There’s No Sound Like Om
by Valerie Reiss
Ommm. It’s often the first and last sound in your ears in a yoga class. But what does it mean? Perhaps you’ve heard it defined as “the sound of the universe”—but what does that really mean?
Turns out, a lot—and yet, like many spiritual (and especially yogic) things, it’s not so easy to define. “It’s big. Om is nebulous and it’s vague. It can mean almost anything,” says Yoganand Michael Carroll, Dean of the Kripalu School of Yoga.
For starters, it’s all about sacred threes. Most faiths have trinities in their roots and Hinduism, where om was born, is no different. Even though it’s usually pronounced seamlessly so it rhymes with “home,” om is made up of three syllables: A, U, and M, or, phonetically, “aaah,” “oooh,” and “mmm.” Experts say these syllables can represent a slew of trios, including the heavens, earth, and the underworld; the Hindu gods Brahma, Vishnu, and Shiva (aka creator god, sustainer god, and destroyer god); and the waking, dreaming, and dreamless states—“to represent all of consciousness,” says Yoganand.

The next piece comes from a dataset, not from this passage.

false, "nearest_atoms_Å": {"Se": [2.4, 2.52, 3.0], "Ge": [2.41]}, "largest_move_of_a_host_atom_Å": 1.15, "the_cell's_moment_μB": 0, "highest_filled_orbital": {"eV": 0.49, "percent_on_the_guest": 12}, "lowest_empty_orbital": {"eV": 2.62, "percent_on_the_guest": 4}}}}, "DD-RSH-CAM": {"moments_and_shares": "Hirshfeld's and Voronoi's, in our DFT code", "by_charge": {"0": {"is_settled": false, "nearest_atoms_Å": {"Se": [2.37, 3.0, 3.37], "Ge": [2.45]}, "largest_move_of_a_host_atom_Å": 1.13, "the_cell's_moment_μB": 1, "moment_on_the_guest_μB": 0.64, "highest_filled_orbital": {"eV": 0.23, "percent_on_the_guest": 38}, "lowest_empty_orbital": {"eV": 2.13, "percent_on_the_guest": 49}}, "-1": {"is_settled": false, "nearest_atoms_Å": {"Se": [2.4, 2.52, 3.01], "Ge": [2.42]}, "largest_move_of_a_host_atom_Å": 1.16, "the_cell's_moment_μB": 0, "highest_filled_orbital": {"eV": 0.56, "percent_on_the_guest": 12}, "lowest_empty_orbital": {"eV": 3.03, "percent_on_the_guest": 4}}, "-2": {"is_settled": false, "nearest_atoms_Å": {"Ge": [2.43], "Se": [2.44, 2.51, 2.9]}, "largest_move_of_a_host_atom_Å": 1.07, "the_cell's_moment_μB": 1, "moment_on_the_guest_μB": 0.01, "highest_filled_orbital": {"eV": 1.38, "percent_on_the_guest": 1}, "lowest_empty_orbital": {"eV": 2.6, "percent_on_the_guest": 1}}}}}, "structure": {"host": {"relaxed_in": "r²SCAN+rVV10", "relaxed_by": "our DFT code", "cell": {"a": 5.793, "c": 9.642}, "sites": [["Ge", "4a", 0, 0, 0], ["Se", "8d", 0.2477, 0.25, 0.125]], "starting_structure": "a calculated one from the Materials Project"}, "defect_in_r²SCAN+rVV10": {"supercell_vectors_Å": [[-11.586, 0.0, 0.0], [0.0, -11.586, 0.0], [-5.793, -5.793, 9.642]], "the_16_nearest_atoms_from_the_guest_by_charge_Å": {"0, not settled": [["Se", -1.92, -0.43, -1.34], ["Ge", 0.95, 1.25, -1.85], ["Se", -1.06, 2.32, 1.2], ["Se", 2.38, -0.03, 1.8], ["Ge", -2.87, 1.1, 0.19], ["Se", -1.05, -3.07, 1.47], ["Se", 2.0, -3.12, -0.78], ["Se", 2.46, 2.81, -0.86], ["Se", -0.95, -0.23, 3.81], ["Se", 2.2, -0.24, -3.28], ["Se", -0.69, 2.55, -2.99], ["Ge", 3.76, 1.34, 0.43], ["Ge", -2.5, -1.66, 2.72], ["Se", -4.1, -0.22, 1.73], ["Se", -0.78, -3.12, -3.29], ["Ge", 0.68, -1.63, -4.44]], "-1, not settled": [["Ge", 0.83, 1.41, -1.8], ["Se", -2.0, -0.27, -1.37], ["Se", -0.92, 2.14, 1.1], ["Se", 2.15, 0.4, 2.04], ["Ge", -2.89, 1.23, 0.21], ["Se", -1.24, -2.76, 1.54], ["Se", 1.82, -2.87, -0.72], ["Se", 2.21, 3.1, -0.79], ["Se", 2.09, 0.07, -3.33], ["Ge", 3.52, 1.7, 0.56], ["Se", -0.87, 2.72, -2.9], ["Se", -1.13, 0.05, 3.98], ["Ge", -2.67, -1.39, 2.85], ["Se", -0.93, -2.85, -3.24], ["Se", -4.22, 0.04, 1.79], ["Ge", 0.56, -1.36, -4.42]], "-2, not settled": [["Ge", 0.74, 1.38, -1.85], ["Se", -2.03, -0.35, -1.36], ["Se", -0.98, 2.1, 1.07], ["Se", 2.02, 0.58, 1.98], ["Ge", -2.94, 1.15, 0.18], ["Se", -1.31, -2.88, 1.49], ["Se", 1.84, -2.99, -0.75], ["Ge", 3.41, 1.69, 0.47], ["Se", 1.97, -0.04, -3.35], ["Se", 2.16, 3.08, -0.96], ["Se", -1.19, -0.09, 3.92], ["Se", -0.95, 2.67, -2.98], ["Ge", -2.75, -1.48, 2.77], ["Ge", 3.32, -1.58, 2.52], ["Se", -1.01, -2.95, -3.24], ["Se", -4.31, -0.04, 1.74]]}}}, "notes": {"on all the methods": ["Charges from −1 to −3 were calculated, in a supercell of 48 atoms whose images lie 11.6 Å apart. There, at one mean-value k-point, away from Γ, VASP relaxed 17 defect structures with PBEsol, and then, with r²SCAN+rVV10, the best at each charge that the defect held. A relaxation stops, often at its first step in the second functional, once it is predicted to gain under 4 meV more in the first or 8 meV in the second, and that gain is counted. One that runs out of steps may have up to 50 meV left. The size correction (after Kumagai and Oba) uses a static permittivity of 9.4 to 10.5 by axis.", "Each charge's spin was chosen at a k-point that splits degenerate levels, and in PBEsol unless another came close there, so a higher one may be the true one.", "Only its likeliest places were calculated, so a lower one may have been missed.", "Only the nearest neighbours are listed, so longer bonds may be left out.", "Every value leaves out spin–orbit coupling, which in r²SCAN+rVV10 narrows the host's gap by 0.06 eV (4%).", "The host was relaxed with its symmetry kept. On a coarser k-mesh that both codes took, VASP's gap with the supercell's PAW files differs from our DFT code's in HSE06 by +0.000 eV (+0.0%), and in DD-RSH-CAM by −0.019 eV (−0.7%).", "DD-RSH-CAM's share of exact exchange comes from the electronic permittivity in r²SCAN, and wasn't made self-consistent. Fitted to the screening in the random-phase approximation on r²SCAN's bands, its inverse range is 1.19 Å⁻¹.", "The search can miss a lower structure. In the quickest 59 settled defects of a random sample, twelve further random starting structures at each charge that they held lowered the least energy at some Fermi level by over 0.1 eV in 8, in r²SCAN's first supercell, and by up to 1.3 eV (26% of that gap). This record's search had no such random structures.", "To scale any error here, 0.1 eV is 4.2% of this crystal's gap in HSE06. The tests and other runs of ours that the methods' notes cite mostly used earlier builds of the programs."], "on r²SCAN+rVV10": ["The band edges are HSE06's, by our DFT code, 2.4 eV apart, with the top placed by VASP. Aligned by the mean electrostatic potential, HSE06's valence-band top lies 0.28 eV below r²SCAN+rVV10's, and its conduction-band bottom 0.29 eV above r²SCAN+rVV10's, whose gap is 1.80 eV with the supercell's settings. Unless it is said below, a deep level stays put while those edges move, so its depth changes by that edge's shift.", "The defect's levels aren't settled, since at a charge of −3 the whole cell rearranged. Started from the same rearrangement, the perfect supercell gains nothing that matters in PBEsol, so the rearrangement is the defect's own, and reaches too far for this cell.", "The study goes on without counting those runs of the defect, so none of the numbers below is settled. That leaves no calculated state at a charge of −3, though one there may be stable. It may lie far lower, so any formation energy below may be far too high, and any charge beyond those that were calculated is a guess. As the Fermi level rises through the gap, the defect's charge goes from 0 to −1, then −2. (0/−1) lies 0.97 eV above the valence-band top and 1.41 eV below the conduction-band bottom: its hole traps itself on and around one As (one with 1 Ge neighbour), though it is at the point of spreading. That comes from the closed shell's own orbital, counted from the band edge, which avoids the self-interaction that spreads such a carrier. This level moves with that edge, so HSE06's shift is no part of its depth. In our tests a carrier that spreads this far over its neighbours came out 0.2 to 0.3 eV too deep in a cell of the usual size. (−1/−2) lies 2.30 eV above the valence-band top and 0.07 eV below the conduction-band bottom.", "At a charge of −2, with one unpaired electron and 70% of the atoms' spin on two Se and one Ge, it has 1 Ge at 2.43 Å and 3 Se at 2.46 to 2.88 Å, and 3 Se atoms have moved 0.8 to 1.0 Å off their sites. At a charge of −1, it has 1 Ge at 2.43 Å and 2 Se at 2.44 to 2.58 Å, and 2 Se atoms have moved 1.0 to 1.1 Å off their sites. At a charge of 0 the defect has the trapped hole. 34% of its orbital is on one As, with 14% on one Ge and 7% on one Se, up to 6.9 Å away. The As's bond to Ge, of 2.43 Å, hardly changes. Another bond of 2.90 Å, between one Ge and one Se, shortens by 0.41 Å. Farther out, one Se at 2.58 Å moves most, by 0.61 Å.", "Formation energy, not settled: 1.87 eV with the Fermi level in mid-gap (2.09 eV at the valence-band top and 0.61 eV at the conduction-band bottom), under the conditions of growth that favour the defect most, with a chemical potential, counted from the element at 0 K, of 0.00 eV for As, in equilibrium with elemental As.", "At a charge of 0 the defect can capture an electron from the conduction-band bottom, which frees 1.41 eV. Its luminescence isn't settled, since its levels aren't, so these numbers are only for information. The atoms then move, by 9.4 amu^½ Å in mass-weighted distance, and give 0.45 eV to phonons, so the emission peaks at 0.96 eV. Of that relaxation, 0.12 eV is the correction for the cell's size, mostly for the ions' polarisation beyond it. The motion and its forces are only those within the cell. By the forces that set off that motion, the phonons' mean energy is 17 meV, and so the Huang–Rhys factor is 27. That makes the band 0.20 eV wide at half its height in the cold, and 0.36 eV at 300 K. The two states' parabolas cross 0.51 eV up, which is the classical barrier to capture without light. Any error in HSE06's gap passes into these energies.", "At a charge of −3 at least one starting structure didn't settle, or rearranged the whole cell, and is left out. No run was made at a positive charge, since the search stops where PBEsol shows no level of the defect's own for more holes, so such a state isn't ruled out. That near the conduction-band bottom, and at so high a charge, (−1/−2) may not lie in the gap at all, given the error of the correction for the cell's size.", "These further numbers aren't settled. A state at a charge of −3 isn't counted, since the whole cell rearranged. If it is counted, then by r²SCAN+rVV10's own states, at −1, −2 and −3, without the trapped one, (−1/−3) lies 0.14 eV below the conduction-band bottom.", "The chemical potentials rest on energies at 0 K in r²SCAN+rVV10, by our DFT code, of the elements, the host and any competing phases, each relaxed within its symmetry and searched for lower magnetic states in small cells. Those phases were picked from lists of known and predicted crystals by earlier calculations and learned potentials' estimates, so one may have been missed. Unmeasured cells that seem to be only the host with a little of the guest weren't counted."], "on HSE06": ["The defect's levels aren't settled, since at a charge of −3 the whole cell rearranged. Started from the same rearrangement, the perfect supercell gains nothing that matters in PBEsol, so the rearrangement is the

The sound appears to have first cropped up in the Upanishads, a collection of sacred texts that inform Hinduism; the Mandukya Upanishad, which is entirely devoted to om, begins like this: “Om is the imperishable word. Om is the universe, and this is the exposition of om. The past, the present, and the future, all that was, all that is, all that will be is om. Likewise, all else that may exist beyond the bounds of time, that too is om.” That pretty much covers it; om is big indeed.
Om is also considered the mother of the bija, or “seed” mantras—short, potent sounds that correlate to each chakra and fuel longer chants (like, say, Om Namah Shivaya). Depending on who you talk to, it relates to either the third eye or the crown chakra, connecting us to the Divine. No wonder it’s core to some Buddhist systems and other Indian religions. Some say it’s even among the sounds recorded in deep space—on NASA’s website, Earth itself sounds a bit om-y.
Some scholars say that the shape of the visual om symbol embodies each of its syllables—the three is the Sanskrit letter for “ahh,” that same three with the mini S on it is “oooh,” and the bindhi and half-moon at the top are the “mmm.” Some say the symbol is connected to Ganesh, the Hindu half-elephant god who removes obstacles, because if you squint, you can see his rotund curves and graceful trunk represented.
Many layers of meaning are there for the delving, yet om has endured in popularity simply because of its vibration—how we feel when we chant it. “The sound itself seems to calm the nervous system,” says Stephen Cope, founder of Kripalu’s Institute for Extraordinary Living and author, most recently, of The Great Work of Your Life: A Guide for the Journey to Your True Calling. “Like all chants, it gathers and focuses the mind, and in that state it’s not vulnerable to the rising of the odd thought that will create grasping or aversion. It shifts us out of our ordinary discursive mind and into a more contemplative mode.”
It also unites us as a group. “When we sound om together, we’re aligning body/mind/spirit; we’re aligning with one another; we’re aligning with the universe because it’s the sound of the universe and we’re referencing something real,” says Bhavani Lorraine Nelson, who leads workshops around the world on the power of the voice and is the creator of the CD series Meditation Made Possible. “It’s a very grounding and peaceful sound. One teacher said that if you simply go through life chanting om, the very air around you will sparkle.”
That sense of infinity you feel as that final “mmm” gradually fades into nothing is enhanced by what many call the fourth syllable of om (sorry, trinity-lovers!): silence. “So often in my classes we will sound om, letting those three-voiced parts go very consciously through the cathedral of the mouth, and then sit for a moment in that silence after and simply observe what that feels like,” Bhavani says.
Yoganand says that chanting om also creates a link with those who have practiced before us. “It’s a sound that validates oneness and harmony,” he says. “We chant it because yogis have for thousands of years. And when we chant it, we’re connecting with those yogis in a ritual way, and drawing upon the support of the practices they’ve been doing for a long, long time.”
Valerie Reiss is a writer, speaker, consultant, and Kripalu Yoga teacher in Brooklyn, New York.